No one is harder on Anna Segal than Anna Segal.
That much is clear of the skier who cut her teeth on the gum-tree-constellated slopes north of Melbourne, Australia; who represented her country in slopestyle at the 2014 Winter Olympics in Sochi, Russia; who threw down in the 2021 Blank Collective film, Tales from Cascadia; and who copped a stylie grab for photographer Mattias Fredriksson on a recent cover of Sweden’s Åka Skidor (the shooter’s 500th it turns out). Though quick to condemn her own slow learning when it comes to sledding, picking lines or building “shitty jumps” that still somehow deliver photographic gold, she’s just as quick to question her self-flagellation on social media. “[It all] goes to show there’s no point in getting frustrated while skiing—maybe one day I’ll learn to live by these words.”
Maybe.
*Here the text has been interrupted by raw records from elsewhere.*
Compound & Case & Functional & Remark & Result \\
\hline
amorphous InGaZnO4 of low density (5.24 g/cm³) & O atom (bonded to 2 In and 1 Ga; 3.50 Å from the defect) at an O vacancy (charge 0; the missing O was bonded to 3 In and 1 Zn; nearest metals In at 1.5 Å, In at 2.0 Å, Zn at 2.8 Å, In at 2.8 Å and In at 3.3 Å) & r2SCAN & not checked against measurements; a learned potential made the glass; with the core hole its sign may differ & initial-state O 1s binding energy relative to the average for oxygen in the defect-free film 0.19 eV; initial-state contribution to the O 1s binding energy shift, referenced to the same atom with no defect present -0.05 eV \\
amorphous In-Ga-Zn oxide (In:Ga:Zn = 3:2:1) & O atom (of a hydroxyl; neighbours Ga at 1.87 Å (which has 4 O), In at 2.07 Å (6 O); H at 1.019 Å; 1.02 Å from the defect) at interstitial H (charge +1; as a hydroxyl; nearest metals Ga at 2.4 Å, In at 2.6 Å, In at 2.9 Å, In at 2.9 Å and In at 3.1 Å) & r2SCAN & not checked against measurements; a learned potential made the glass; includes a lasting rearrangement of the glass; without the cell's charged background, about 0.2 eV higher per unit of positive charge; with the core hole its sign may differ & initial-state O 1s binding energy relative to the average for oxygen in the defect-free film 0.86 eV; initial-state contribution to the O 1s binding energy shift, referenced to the same atom with no defect present 1.20 eV \\
a-In–Ga–Zn–O with cation ratio In:Ga:Zn = 4:2:3 & O atom (bonded to 3 In and 1 Zn; 2.79 Å from the defect) at an O vacancy holding one H (charge -1; as H on metal; the missing O was bonded to 1 In, 1 Ga and 2 Zn; nearest metals In at 1.4 Å, In at 2.1 Å, In at 2.1 Å, Zn at 3.0 Å and Ga at 3.4 Å) & r2SCAN & not checked against measurements; a learned potential made the glass; metals trap two of the electrons, and in HSE06 such forms are almost never as stable as charge +1; without the cell's charged background, about 0.2 eV higher per unit of positive charge; with the core hole its sign may differ & initial-state O 1s binding energy relative to the average for oxygen in the defect-free film -0.26 eV; initial-state contribution to the O 1s binding energy shift, referenced to the same atom with no defect present -0.17 eV \\
amorphous Ga-Zn oxide (Ga:Zn = 5:1) & O atom (bonded to 3 Ga; 3.02 Å from the defect) at an O vacancy (charge 0; the missing O was bonded to 2 Ga and 2 Zn; nearest metals Zn at 1.6 Å, Ga at 1.6 Å, Zn at 2.2 Å, Ga at 2.3 Å and Ga at 3.2 Å) & r2SCAN & not checked against measurements; a learned potential made the glass; with the core hole its sign may differ & initial-state O 1s binding energy relative to the average for oxygen in the defect-free film 0.01 eV; initial-state contribution to the O 1s binding energy shift, referenced to the same atom with no defect present 0.01 eV \\
a-In–Ga–Zn–O with cation ratio In:Ga:Zn = 1:3:2 & O atom (bonded to 1 In and 3 Ga; to 3 Ga without the defect; 2.45 Å from the defect) at an O vacancy holding one H (charge -1; as H on metal; the missing O was bonded to 2 In and 1 Ga; nearest metals Ga at 1.8 Å, In at 1.8 Å, In at 2.0 Å, Ga at 3.2 Å and Ga at 3.2 Å) & r2SCAN & not checked against measurements; a learned potential made the glass; it may ionize in a larger cell; metals trap two of the electrons, and in HSE06 such forms are almost never as stable as charge +1; without the cell's charged background, about 0.2 eV higher per unit of positive charge; with the core hole its sign may differ & initial-state O 1s binding energy relative to the average for oxygen in the defect-free film 0.58 eV; initial-state contribution to the O 1s binding energy shift, referenced to the same atom with no defect present 0.48 eV \\
a-In–Ga–Zn–O with cation ratio In:Ga:Zn = 1:1:2 & O atom (bonded to 1 Ga and 2 Zn; 3.25 Å from the defect) at an O vacancy (charge +2; the missing O was bonded to 1 In, 1 Ga and 2 Zn; nearest metals Zn at 1.8 Å, In at 2.3 Å, Zn at 2.5 Å, Zn at 3.0 Å and Ga at 3.1 Å) & r2SCAN & not checked against measurements; a learned potential made the glass; includes a lasting rearrangement of the glass; without the cell's charged background, about 0.2 eV higher per unit of positive charge; with the core hole its sign may differ & initial-state O 1s binding energy relative to the average for oxygen in the defect-free film -0.39 eV; initial-state contribution to the O 1s binding energy shift, referenced to the same atom with no defect present -0.04 eV \\
a-In–Ga–Zn–O with cation ratio In:Ga:Zn = 3:1:2 & O atom (bonded to 2 In and 2 Zn; 3.60 Å from the defect) at an O vacancy (charge +2; the missing O was bonded to 4 In; nearest metals In at 2.0 Å, In at 2.3 Å, In at 2.4 Å, In at 2.4 Å and Ga at 3.3 Å) & r2SCAN & not checked against measurements; a learned potential made the glass; includes a lasting rearrangement of the glass; without the cell's charged background, about 0.2 eV higher per unit of positive charge; with the core hole its sign may differ & initial-state O 1s binding energy relative to the average for oxygen in the defect-free film 0.12 eV; initial-state contribution to the O 1s binding energy shift, referenced to the same atom with no defect present -0.09 eV \\
amorphous Ga2O3 & O atom (bonded to 3 Ga; 2.94 Å from the defect) at an O vacancy holding one H (charge -1; as H on metal; the missing O was bonded to 3 Ga; nearest metals Ga at 1.5 Å, Ga at 1.7 Å, Ga at 2.2 Å, Ga at 2.9 Å and Ga at 3.4 Å) & r2SCAN & not checked against measurements; a learned potential made the glass; metals trap two of the electrons, and in HSE06 such forms are almost never as stable as charge +1; includes a lasting rearrangement of the glass; without the cell's charged background, about 0.2 eV higher per unit of positive charge; with the core hole its sign may differ & initial-state O 1s binding energy relative to the average for oxygen in the defect-free film -0.37 eV; initial-state contribution to the O 1s binding energy shift, referenced to the same atom with no defect present -0.27 eV \\
amorphous In-Zn-O with In:Zn = 1:3 & O atom (bonded to 1 In and 3 Zn; to 1 In and 4 Zn without the defect; 3.79 Å from the defect) at interstitial H (charge -1; as a hydroxyl; nearest metals In at 2.4 Å, Zn at 2.5 Å, Zn at 2.6 Å, Zn at 2.8 Å and Zn at 2.9 Å) & r2SCAN & not checked against measurements; a learned potential made the glass; it may ionize in a larger cell; metals trap two of the electrons, and in HSE06 such forms are almost never as stable as charge +1; includes a lasting rearrangement of the glass; without the cell's charged background, about 0.2 eV higher per unit of positive charge; with the core hole its sign may differ & initial-state O 1s binding energy relative to the average for oxygen in the defect-free film -0.64 eV; initial-state contribution to the O 1s binding energy shift, referenced to the same atom with no defect present -0.15 eV \\
a-In–Ga–Zn–O with cation ratio In:Ga:Zn = 2:1:1 & O atom (bonded to 2 In and 1 Ga; 3.15 Å from the defect) at interstitial H (charge -1; as a hydroxyl; nearest metals Ga at 2.4 Å, In at 2.7 Å, In at 2.7 Å, In at 2.8 Å and In at 2.8 Å) & r2SCAN & not checked against measurements; a learned potential made the glass; metals trap two of the electrons, and in HSE06 such forms are almost never as stable as charge +1; without the cell's charged background, about 0.2 eV higher per unit of positive charge; with the core hole its sign may differ & initial-state O 1s binding energy relative to the average for oxygen in the defect-free film -0.31 eV; initial-state contribution to the O 1s binding energy shift, referenced to the same atom with no defect present -0.16 eV \\
SiO2 on the polar planes of Al0.25Ga0.75N & model's only O atom bonded to two Ga and one Si in the amorphous SiO2 in a stack & PBEsol on HSE06 geometries & atoms' shifts narrowly missed their lab check; one small model of the interface & O 1s binding energy shift without final-state screening, with zero at the mean line inside the amorphous SiO2 film 0.41 eV \\
a-In–Ga–Zn–O with cation ratio In:Ga:Zn = 3:1:1 & O atom (bonded to 2 In and 1 Zn; to 3 In and 1 Zn without the defect; 3.02 Å from the defect) at an O vacancy holding one H (charge -1; as H on metal; the missing O was bonded to 3 In and 1 Ga; nearest metals Ga at 1.7 Å, In at 2.4 Å, In at 2.6 Å, In at 2.9 Å and In at 3.4 Å) & r2SCAN & not checked against measurements; a learned potential made the glass; it may ionize in a larger cell; metals trap two of the electrons, and in HSE06 such forms are almost never as stable as charge +1; includes a lasting rearrangement of the glass; without the cell's charged background, about 0.2 eV higher per unit of positive charge; with the core hole its sign may differ & initial-state O 1s binding energy relative to the average for oxygen in the defect-free film -0.30 eV; initial-state contribution to the O 1s binding energy shift, referenced to the same atom with no defect present -0.51 eV \\
amorphous In-Ga-Zn oxide (In:Ga:Zn = 2:2:1) & O atom (of a hydroxyl; neighbours Ga at 1.89 Å (which has 4 O), In at 2.17 Å (6 O); H at 0.994 Å; 0.99 Å from the defect) at interstitial H (charge +1; as a hydroxyl; nearest metals Ga at 2.4 Å, In at 2.5 Å, Ga at 2.7 Å, Ga at 2.8 Å and In at 3.2 Å) & r2SCAN & not checked against measurements; a learned potential made the glass; without the cell's charged background, about 0.2 eV higher per unit of positive charge; with the core hole its sign may differ & initial-state O 1s binding energy relative to the average for oxygen in the defect-free film 0.26 eV; initial-state contribution to the O 1s binding energy shift, referenced to the same atom with no defect present 0.24 eV \\
a-In–Ga–Zn–O with cation ratio In:Ga:Zn = 2:3:1 & O atom (bonded to 1 In, 2 Ga and 1 Zn; 3.09 Å from the defect) at interstitial H (charge +1; as a hydroxyl; nearest metals Ga at 2.6 Å, Zn at 2.6 Å, Ga at 2.6 Å, Ga at 2.9 Å and Ga at 3.3 Å) & r2SCAN & not checked against measurements; a learned potential made the glass; without the cell's charged background, about 0.2 eV higher per unit of positive charge; with the core hole its sign may differ & initial-state O 1s binding energy relative to the average for oxygen in the defect-free film 0.58 eV; initial-state contribution to the O 1s binding energy shift, referenced to the same atom with no defect present 0.40 eV \\
a-In–Ga–Zn–O with cation ratio In:Ga:Zn = 2:1:3 & O atom (bonded to 2 In and 2 Zn; 3.42 Å from the defect) at an O vacancy holding one H (charge +1; as H on metal; the missing O was bonded to 2 In and 2 Zn; nearest metals In at 1.9 Å, Zn at 1.9 Å, In at 2.4 Å, Zn at 2.4 Å and Zn at 3.7 Å) & r2SCAN & not checked against measurements; a learned potential made the glass; without the cell's charged background, about 0.2 eV higher per unit of positive charge; with the core hole its sign may differ & initial-state O 1s binding energy relative to the average for oxygen in the defect-free film -0.50 eV; initial-state contribution to the O 1s binding energy shift, referenced to the same atom with no defect present -0.02 eV \\
a-In–Ga–Zn–O with cation ratio In:Ga:Zn = 1:1:4 & O atom (bonded to 2 In and 1 Zn; to 2 In and 2 Zn without the defect; 2.97 Å from the defect) at interstitial H (charge +1; as a hydroxyl; nearest metals Zn at 2.3 Å, Ga at 2.5 Å, Zn at 2.5 Å, In at 2.6 Å and Zn at 2.9 Å) & r2SCAN & not checked against measurements; a learned potential made the glass; includes a lasting rearrangement of the glass; without the cell's charged background, about 0.2 eV higher per unit of positive charge; with the core hole its sign may differ & initial-state O 1s binding energy relative to the average for oxygen in the defect-free film -0.16 eV; initial-state contribution to the O 1s binding energy shift, referenced to the same atom with no defect present -0.20 eV \\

But some part of getting frustrated, pushing through, and levelling up is clearly working for Anna Segal.
It goes back to her days on the Australian mogul development team, where she’d play around in “crappy little Aussie parks” after training. Following a major knee injury in moguls, she switched to park full-time, inspired by freestylers Sarah Burke, Kristi Leskinen and Marie Martinod. Landing in North America, Segal headed to Aspen and threw herself at the park. By 2006 she felt ready to enter her first premier women’s slopestyle event—Queen’s Cup—where she competed against her heroes. Her first big result came at the next year’s U.S. Open. “It was a big, scary course but moguls had given me a good competition mindset. Sarah, Kristi and Marie were there, and though I didn’t have some of their tricks—and was skiing with a cast on my hand, black eye and scrapes on my face—I was solid enough to win.”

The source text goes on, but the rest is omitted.